The difference between revenue and net income has risen up to slightly positive, mostly due to revenue holding steady while net income improved. This comes from two folds. The slight decline in the top line reflects its tighter underwriting in underperforming geographies and customer segments. For the improved earnings, it came from significant measures to reduce cash burn, including a 91% reduction of marketing spending YoY, due to which new business writing was reduced, and renewals made up 79% of gross earned premium. Its operating cash consumption has dropped 55% year-to-date by Q3 last year. Overall, we see Root’s efforts mainly concentrate on tightening standards, reducing premium leakage, and reducing expenses.
Weakness/Risks
We applaud management’s decisive actions in mitigating losses and reducing expenses, Root’s free cash flow has been improving. Its operating cash flow loss was halved in Q3 last year, and the total cash flow net change was positive. However, the total positive contribution in cash flow came mostly from the debt issuance proceeds and related warrants of $286 million from financing activities.
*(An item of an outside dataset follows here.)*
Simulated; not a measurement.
{"formula": "Na3Tb2ScTe6", "space_group": "C2/m", "property": "relaxed structure and formation energy", "method": {"name": "r²SCAN+rVV10", "program": "our DFT code"}, "notes": ["A learned potential took the relaxation's first steps, and DFT finished it. No distortion of lower symmetry was looked for, except any that an order of spins or orbitals brings, so the crystal may be unstable against one.", "The values with spin–orbit coupling rest on a further run, with no atom moved. All the others leave it out. In our tests on six compounds, our DFT code and VASP differed by 0.01 eV per atom on average in the coupling's effect on the formation energy.", "The hull is built from a list of measured and predicted phases of these elements, in the same method. Most of those were relaxed by a learned potential and then loosely by DFT, which in a few left the potential's cell as it was.", "A label such as Na1 counts that element's sites, in the structure's order.", "The formation energy is relative to bcc Na, hcp Tb (taken without spin, though weak 5d moments would lower that metal by about 20 meV per atom in r²SCAN with 4f frozen), hcp Sc (ferromagnetic in r²SCAN+rVV10, unlike the real metal; the moments lower that metal by about 40 meV per Sc atom) and trigonal Te.", "Our list of phases has no other structure of this formula, so none was compared.", "Tb is calculated as trivalent, with its 4f electrons held in the core, so their moment and levels are left out. Its PAW file is pslibrary's, regenerated with an added f projector that was set by agreement with VASP.", "Holding 4f in the core leaves false steps in formation energy from one lanthanide to the next. The energy above the hull mostly cancels these steps. A frozen 4f shell overstates the lanthanides' contraction. In our r²SCAN tests against measured cells, insulators' volumes were typically 2% too large with Pr or Nd and 1 to 2% too small with Dy to Tm, against 0.5% too large with Y, La or Lu.", "The gap in r²SCAN+rVV10 is typically 20 to 30% too narrow, by our tests.", "With spin–orbit coupling a gap in r²SCAN+rVV10 is usually too narrow, so it needn't be nearer the real one than the gap without.", "Its values with spin–orbit coupling are our DFT code's without it, plus the changes that VASP finds in r²SCAN, since our DFT code can't add it with our PAW files that hold 4f electrons in the core."], "structure": {"cell": {"a": 7.521, "b": 13.028, "c": 7.829, "beta": 108.71}, "sites": [["Na", "2a", 0, 0, 0], ["Na", "4g", 0, 0.3292, 0], ["Tb", "4h", 0, 0.1661, 0.5], ["Sc", "2d", 0, 0.5, 0.5], ["Te", "4i", 0.2563, 0, 0.732], ["Te", "8j", 0.238, 0.3391, 0.7318]], "relaxed_in": "r²SCAN+rVV10", "before_relaxation": {"source": "a calculated one from the Alexandria database", "space_group": "C2/m", "cell": {"a": 7.581, "b": 13.133, "c": 7.969, "beta": 108.55}, "sites": [["Na", "2a", 0, 0, 0], ["Na", "4g", 0, 0.3293, 0], ["Tb", "4h", 0, 0.166, 0.5], ["Sc", "2d", 0, 0.5, 0.5], ["Te", "4i", 0.2558, 0, 0.7288], ["Te", "8j", 0.2366, 0.3393, 0.7284]]}}, "values": {"formation_energy_eV_per_atom": -1.514, "energy_above_hull_meV_per_atom": 6, "band_gap_eV": 1.23, "gap_is_direct": false, "least_direct_gap_eV": 1.89, "density_g_per_cm3": 5.47, "volume_Å3_per_atom": 30.27, "magnetic_order_without_4f_moments": "none", "formation_energy_with_spin_orbit_eV_per_atom": -1.5, "band_gap_with_spin_orbit_eV": 0.94, "least_direct_gap_with_spin_orbit_eV": 1.59, "dimensions_of_bonding": 3, "is_polar": false, "nearest_neighbours_Å": {"Sc–Te": 2.97, "Tb–Te": 3.07, "Na–Te": 3.17}, "neighbours": {"Na1": "6 Te (4 at 3.17 and 2 at 3.27 Å) [NaTe₆ octahedron, angles 83 to 97°]", "Na2": "6 Te (2 at 3.17, 2 at 3.20 and 2 at 3.23 Å) [NaTe₆ octahedron, angles 82 to 96°]", "Tb": "6 Te (2 at 3.07 and 4 at 3.08 Å) [TbTe₆ octahedron, angles 86 to 92°]", "Sc": "6 Te at 2.97 Å [ScTe₆ octahedron]", "Te1": "1 Sc at 2.97 Å, 2 Tb at 3.07 Å and 3 Na (2 at 3.20 and 1 at 3.27 Å)", "Te2": "1 Sc at 2.97 Å, 2 Tb at 3.08 Å and 3 Na (2 at 3.17 and 1 at 3.23 Å)"}, "lowest_mixture_of_other_formulas": [{"formula": "NaTbTe2", "space_group": "R-3m", "share_of_atoms": 0.667, "formation_energy_eV_per_atom": -1.575, "structure_is_by_analogy": true}, {"formula": "NaScTe2", "space_group": "R-3m", "share_of_atoms": 0.333, "formation_energy_eV_per_atom": -1.409, "structure_is_by_analogy": true}], "energy_above_that_mixture_meV_per_atom": 6}, "notes_on_the_results": {"notes": ["Through its 6 Te, each Na shares edges with 6 Na, 4 Tb and 2 Sc, and corners with 4 Tb and 2 Sc. Through its 6 Te, Tb shares edges with 6 Na, 3 Tb and 3 Sc, and corners with 6 Na. Through its 6 Te, Sc shares edges with 6 Na and 6 Tb, and corners with 6 Na.", "No moments survive from a start with parallel spins.", "The band gap is indirect, from Γ to the zone-boundary point k = (0, 1, 0). The least direct gap lies at a point near k = (0, 0.73, 0). Here k is in the reciprocal axes of the conventional cell.", "In VASP's r²SCAN, the gap with spin–orbit coupling is 0.96 eV, against 1.26 eV without it. Its band edges weren't searched for again with spin–orbit coupling, so its gap with that may be too wide."], "on_the_method": {"known_error": "On compounds with a large volume per atom in our tests, it missed measured formation enthalpies by 0.06 eV per atom and volumes by 1.7% on average. Its competing phases and elements may have used any of our builds. Put on one zero, their energies agreed within 0.13 meV per atom in nine of ten, but about one magnetic run in fifty ended in another state."}}, "run_times": {"relaxation_and_ground_state": ["The learned potential PET-OMat, first guess at the structure, which DFT may not use (12 atoms): 10 s on 4 vCPUs (AMD EPYC).", "Our DFT code, r²SCAN+rVV10 single point (12 atoms, 3×3×3 k-mesh, spin-polarised): 26 s on 4 vCPUs (Intel Xeon).", "Our DFT code, r²SCAN+rVV10 single point (12 atoms, 108 k-points): 12 s on 16 vCPUs (Intel Xeon).", "Our DFT code, r²SCAN+rVV10 relaxation (12 atoms, 3×3×3 k-mesh, 5 steps): 10 s on 16 vCPUs (Intel Xeon).", "Our DFT code, r²SCAN+rVV10 single point with band energies, 3 runs (12 atoms, 3×3×3 k-mesh): from 5 s (bands at 47 k-points) to 13 s (bands at 30 k-points) on 16 vCPUs, summing to 24 s."]}}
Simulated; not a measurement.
{"formula": "K3ErSi3O8(OH)2", "space_group": "Pnma", "property": "point defect", "of": {"defect": "P on Si's site", "site": ["Si", "8d", 0.0986, 0.6035, 0.9126]}, "method": {"name": "HSE06 supercell at one k-point, with the atoms held where r²SCAN left them after a search in PBEsol, and corrected for its size", "program": "VASP 6.6.1, with our DFT code for the band gap and the permittivities, and pydefect 0.10.1 for the correction"}, "notes": ["Charges from +1 to −1 were calculated, in a supercell of 152 atoms whose images lie 11.7 Å apart. There, at one mean-value k-point, away from Γ, VASP relaxed twelve defect structures with PBEsol, and then, with r²SCAN, the best at each charge that the defect held. A relaxation stops, often at its first step in the second functional, once it is predicted to gain under 4 meV more in the first or 8 meV in the second, and that gain is counted. One that runs out of steps may have up to 50 meV left. The size correction (after Kumagai and Oba) uses a static permittivity of 6.5 to 12.2 by axis. Of two sites it is on the one that is lowest at a charge of +1, by 0.13 eV in PBEsol. Its other charges were started only there, and on another site its levels may differ.", "Only the nearest neighbours are listed, so longer bonds may be left out.", "The remaining notes are on the crystal's structure and ground state.", "Er is calculated as trivalent, with its 4f electrons held in the core, so their moment and levels are left out. Its PAW file is pslibrary's, regenerated with an added f projector that was set by agreement with VASP.", "The gap in r²SCAN is usually too narrow, but the 4f levels that are left out, above all Pr's and Tb's, can really lie inside a wide gap, and make the real one narrower still."], "caution": "Some of these results are doubtful; see the notes after them.", "structure": {"cell": {"a": 13.141, "b": 13.466, "c": 5.846}, "sites": [["K", "4c", 0.1273, 0.25, 0.0815], ["K", "8d", 0.1379, 0.0151, 0.4135], ["Er", "4c", 0.4596, 0.25, 0.9135], ["H", "8d", 0.0713, 0.0619, 0.8859], ["Si", "4c", 0.2474, 0.25, 0.5853], ["Si", "8d", 0.0986, 0.6035, 0.9126], ["O", "4c", 0.1261, 0.25, 0.5756], ["O", "4c", 0.2962, 0.25, 0.8351], ["O", "8d", 0.0313, 0.6307, 0.1354], ["O", "8d", 0.0429, 0.6305, 0.6765], ["O", "8d", 0.1305, 0.0166, 0.9133], ["O", "8d", 0.2128, 0.6532, 0.9336]], "relaxed_in": "r²SCAN", "starting_structure": "a calculated one from the Materials Project"}, "values": {"host_band_gap_eV": 6.53, "stable_charges": null, "transition_levels": [{"charges": "+1/-1", "above_valence_band_eV": null, "below_conduction_band_eV": null}]}, "ground_state": {"method": "r²SCAN", "program": "our DFT code", "energy_above_hull_meV_per_atom": 0, "magnetic_order_without_4f_moments": "none"}, "notes_on_the_results": {"notes": ["VASP then ran HSE06 on three of the defect's structures and on the perfect cell, with the atoms held. Those are the states that were stable in r²SCAN or might become so, and the hybrid hasn't tested any other charge. The valence-band top is the perfect cell's highest level, moved by r²SCAN's step from its k-point to the true top, and the gap of 6.5 eV is HSE06's by our DFT code. The 4f electrons of Er are held in the core, so any band edge, level or trapping that they would bring is left out.", "As the Fermi level rises through the gap, the defect's charge seems to go from +1 to −1. (+1/−1) isn't settled: at a charge of 0, the study in r²SCAN, with self-interaction taken out, traps its electron, and the hybrid binds it less than that study does, and by under 0.6 eV if at all, on a structure from that study. Whatever that state's energy, the charges +1 and −1 cross 5.51 eV above the valence-band top and 1.02 eV below the conduction-band bottom, so the donor level is at least that deep. The charge of −1 may not be stable at all, since the state at a charge of 0 may lie lower.", "Counting from the valence-band top, the study from r²SCAN's energies, in the same gap, has (+1/0) at 5.22 eV; (0/−1) unsettled at 5.61 eV. That study's energy at a charge of 0 isn't plain r²SCAN's, whose self-interaction tends to spread a carrier. The trapped electron's energy is taken from its orbital, as calculated in the same structure without that carrier. Not all of that study's levels are settled.", "At a charge of +1, it has 4 O at 1.52 to 1.57 Å, where Si had 4 O at 1.60 to 1.67 Å. At a charge of −1, it has 3 O at 1.61 to 1.70 Å, where Si had 4 O at 1.60 to 1.67 Å (of which 1 O is now 2.58 Å away), and lies 0.5 Å off the site, and 2 O atoms have moved 0.7 to 0.9 Å away from the defect's site.", "At a charge of +1, HSE06 leaves a force of 0.8 eV/Å, net of any in the perfect cell, on an atom, so that state might gain up to some tenths of an eV by relaxing. With self-interaction taken out, the study in r²SCAN traps an electron 1.32 eV from the conduction-band bottom, at a charge of 0. Methods can differ by half an eV or more on such a carrier, even on one structure.", "At a charge of +1 at least one starting structure didn't settle, or rearranged the whole cell, and is left out.", "These further numbers aren't settled. A state at a charge of 0 isn't counted, since a carrier is bound less than in r²SCAN with its self-interaction taken out. If it is counted, then by HSE06's own states, at +1, 0 and −1, the metastable (+1/0) lies 0.04 eV below the conduction-band bottom.", "HSE06 often makes so wide a gap too narrow, by a few tenths of an eV or, in the widest, by over 2 eV, so levels may lie further from one edge or both than is given, and one just inside the true gap may be missed."], "on_the_method": {"known_error": "Twenty donors' levels were 0.13 eV from measured ones on average, but the eight deeper than 0.1 eV were 0.3 off and the worst 1.2."}}, "run_times": {"this_property": ["Our DFT code, r²SCAN single point (76 atoms, 8 k-points): 34 s on 4 vCPUs (AMD EPYC).", "Our DFT code, HSE06 single point (76 atoms, 6 k-points): 3.7 min on 32 vCPUs (AMD EPYC).", "Our DFT code, r²SCAN single point with band energies (76 atoms, 45 k-points, bands at 4 k-points): 25 s on 16 vCPUs (AMD EPYC).", "Our DFT code, r²SCAN DFPT Γ-point phonons, permittivity and Born charges with their ground state (76 atoms, 8 k-points): 67 min on 16 vCPUs (AMD EPYC).", "pydefect, finite-size charge corrections, 16 runs: 2 to 5 s each on 4 vCPUs, summing to 55 s.", "Its runs, timed or not, include those on the perfect crystal, and the semilocal search for the defect's structures."]}}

To truly improve its cash flow, Root will still need to grow its topline with a lean operation. But the macro headwind remains. The latest data suggested that auto borrowers have been late on their car payments. Could they still be keeping up with the car insurance payment or perhaps switch out to other lower payment offers in the market? There could be more impact on Root’s top-line growth this year. We think it will already be an achievement if the company can maintain a steady cash flow and earnings in 2023 on a YoY basis.
Financial Overview
Valuation
We summarize all the analysis above and use our proprietary models to assess the fair valuation of Root with a ten-year projection ahead. It is hard for us to see it coming out of the negative cash flow sustainably within five years due to its weak margin and lack of upside catalyst besides accumulative growth over time. When we add the macro headwind to the assessment, the company’s fair valuation is at $2.23, about half its current market price.
Conclusion
Root’s ambition of providing personalized, more fair insurance policies and premiums to overhaul the car insurance industry’s inefficiency and overcharging fees is applaudable and much needed. To take root with the consumers, though, the company needs to pull up its sleeves to make changes in more things than one, including calibrating its own algorithm to make it more efficient while fairer. Although we believe the longer it operates, the more its efficiency and profitability could improve due to its data-oriented AI models; its current state is not in an expansionary mode. We think the current price is still overvalued and the bottom isn’t exactly hit yet. We want to see more improvement in its cash flow sustainably before considering taking part. The stock could still have several bounce-backs since it has fallen so steeply, and some investors might go on bottom fishing. For now, we recommend a hold.
Editor’s Note: This article covers one or more microcap stocks. Please be aware of the risks associated with these stocks.